Even this is not the final destination of the human spirit. For revelation also teaches of the human need for transcendence. It is not enough to meet our own needs, no matter how elevated they are. We also have a yearning to connect to all that lies beyond us. To know our small and significant place in the vast cosmos. To experience how we are part of all, not as an intellectual expression, but as a felt moment.

Creation, Redemption, Revelation.

In our lives, as in Maslow’s psychology, we can sometimes hit a dead end. We may not successfully navigate each phase of our lives and imagine that nothing exists beyond our current limited stage. Life can stunt our growth. Sometimes we might even be skeptical that those higher levels of being exist simply because we can’t reach them. In that case, our spiritual ambition is also stunted.

That why a spiritual path like Judaism is so important, and why our holidays are so important. They remind us of all that we can be, and more importantly, can guide us to explore the full and rich possibilities of being human.

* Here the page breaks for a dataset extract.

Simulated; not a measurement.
{"formula": "Pr2Ni5B4", "space_group": "C2/m", "property": "relaxed structure and formation energy", "method": {"name": "r²SCAN", "program": "our DFT code", "known_error": "On compounds of trivalent lanthanides with 4f in the core in our tests, it missed measured volumes by 1.5% and five formation enthalpies by 0.1 eV per atom on average. Its competing phases and elements may have used one too. Put on one zero, their energies agreed within 0.13 meV per atom in nine of ten, but about one magnetic run in fifty ended in another state."}, "notes": ["A learned potential took the relaxation's first steps, and DFT finished it. No distortion of lower symmetry was looked for, except any that an order of spins or orbitals brings, so the crystal may be unstable against one.", "The hull is built from a list of measured and predicted phases of these elements, in the same method. Most of those were relaxed by a learned potential and then loosely by DFT, which in a few left the potential's cell as it was.", "The states at the Fermi level are averaged over about 0.1 eV.", "A label such as Ni1 counts that element's sites, in the structure's order.", "The formation energy is relative to double hcp Pr, ferromagnetic fcc Ni and α-rhombohedral B.", "Our list of phases has no other structure of this formula, so none was compared.", "Pr is calculated as trivalent, with its 4f electrons held in the core, so their moment and levels are left out. Its PAW file is pslibrary's, regenerated with an added f projector that was set by agreement with VASP.", "Holding 4f in the core leaves false steps in formation energy from one lanthanide to the next. The energy above the hull mostly cancels these steps. A frozen 4f shell overstates the lanthanides' contraction. In our r²SCAN tests against measured cells, insulators' volumes were typically 2% too large with Pr or Nd and 1 to 2% too small with Dy to Tm, against 0.5% too large with Y, La or Lu."], "values": {"formation_energy_eV_per_atom": -0.466, "energy_above_hull_meV_per_atom": 0, "band_gap_eV": 0.0, "states_at_fermi_level_per_eV_per_atom": 0.47, "unenhanced_sommerfeld_coefficient_mJ_per_K2_per_mol_of_atoms": 1.1, "density_g_per_cm3": 7.49, "volume_Å3_per_atom": 12.47, "magnetic_order_without_4f_moments": "none", "dimensions_of_bonding": 3, "is_polar": false, "nearest_neighbours_Å": {"B–B": 1.68, "Ni–B": 2.02, "Pr–B": 2.88}, "neighbours": {"Pr": "6 B at 2.88 to 3.19 Å, 11 Ni at 2.94 to 3.36 Å and 3 Pr (2 at 3.44 and 1 at 3.63 Å) [1 more B at 3.64 Å]", "Ni1": "2 B at 2.05 Å (180° apart), 4 Ni at 2.54 Å and 6 Pr (4 at 3.13 and 2 at 3.36 Å)", "Ni2": "4 B at 2.02 to 2.19 Å, 5 Ni at 2.52 to 2.85 Å and 4 Pr (2 at 2.94, 1 at 3.10 and 1 at 3.27 Å)", "B1": "1 B at 1.68 Å, 5 Ni (2 at 2.02, 1 at 2.05 and 2 at 2.19 Å) and 2 Pr at 2.88 Å", "B2": "2 B at 1.68 and 1.74 Å (123° apart), 4 Ni (2 at 2.08 and 2 at 2.10 Å) and 3 Pr (1 at 2.92 and 2 at 2.94 Å)"}, "lowest_mixture_of_other_formulas": [{"formula": "PrNi2B2", "space_group": "C2/c", "share_of_atoms": 0.747, "formation_energy_eV_per_atom": -0.485, "structure_is_by_analogy": true}, {"formula": "PrNi3B", "space_group": "Imma", "share_of_atoms": 0.13, "formation_energy_eV_per_atom": -0.413, "structure_is_by_analogy": true}, {"formula": "PrNi12B6", "space_group": "Cmc2_1", "share_of_atoms": 0.123, "formation_energy_eV_per_atom": -0.401, "structure_is_from": "the Materials Project"}], "energy_above_that_mixture_meV_per_atom": 0}, "structure": {"cell": {"a": 9.751, "b": 5.1, "c": 6.774, "beta": 125.49}, "sites": [["Pr", "4i", 0.2743, 0, 0.8518], ["Ni", "2a", 0, 0, 0], ["Ni", "8j", 0.0763, 0.253, 0.3734], ["B", "4i", 0.2207, 0, 0.3403], ["B", "4i", 0.4017, 0, 0.3619]], "relaxed_in": "r²SCAN", "before_relaxation": {"source": "a calculated one from the Materials Project", "space_group": "C2/m", "cell": {"a": 9.762, "b": 5.096, "c": 6.773, "beta": 125.6}, "sites": [["Pr", "4i", 0.2748, 0, 0.8518], ["Ni", "2a", 0, 0, 0], ["Ni", "8j", 0.076, 0.2531, 0.3728], ["B", "4i", 0.2208, 0, 0.3407], ["B", "4i", 0.4014, 0, 0.3619]]}}, "notes_on_the_results": {"notes": ["The relaxed crystal is itself among the listed phases, one from the Materials Project, and the Materials Project or the COD lists a sample in its space group.", "No lower state came from starting with parallel or opposed spins."]}, "run_times": {"relaxation_and_ground_state": ["The learned potential PET-OMat, first guess at the structure, which DFT may not use (11 atoms): 7 s on 4 vCPUs (AMD EPYC).", "Our DFT code, r²SCAN single point, 2 runs (11 atoms): 13 s (72 k-points, spin-polarised) and 15 s (288 k-points, light settings) on 4 vCPUs (AMD EPYC).", "Our DFT code, r²SCAN single point, 9 runs: from 9 s (11 atoms, 288 k-points, spin-polarised, light settings) to 24 s (22 atoms, 144 k-points, spin-polarised, light settings) on 16 vCPUs (AMD EPYC), summing to 2.0 min.", "Our DFT code, r²SCAN relaxation (11 atoms, 288 k-points, 5 steps): 16 s on 16 vCPUs (AMD EPYC).", "Our DFT code, r²SCAN single point with band energies (11 atoms, 320 k-points, bands at 429 k-points): 15 s on 16 vCPUs (AMD EPYC).", "Together these used 43 vCPU-minutes."]}}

Shavuot may not be the most known or observed of the Jewish holidays. A traditional reason given is that it lacks the tangible symbols of the other festivals. I suspect another reason is that opening ourselves to revelation requires the greatest amount of effort and imagination. It may also be the ultimate purpose of life.

Shabbar shalom,

Rav D

Shabbat Table Talk

  1. What is the highest good you imagined for yourself as a child? Did you achieve it?
  2. What is the greatest good you can conceive of reaching at this phase of your life?
  3. Everybody has moments of revelation. Some are grand and some are basic. Describe some of the revelations you have had–in work, in love, in relationship to God.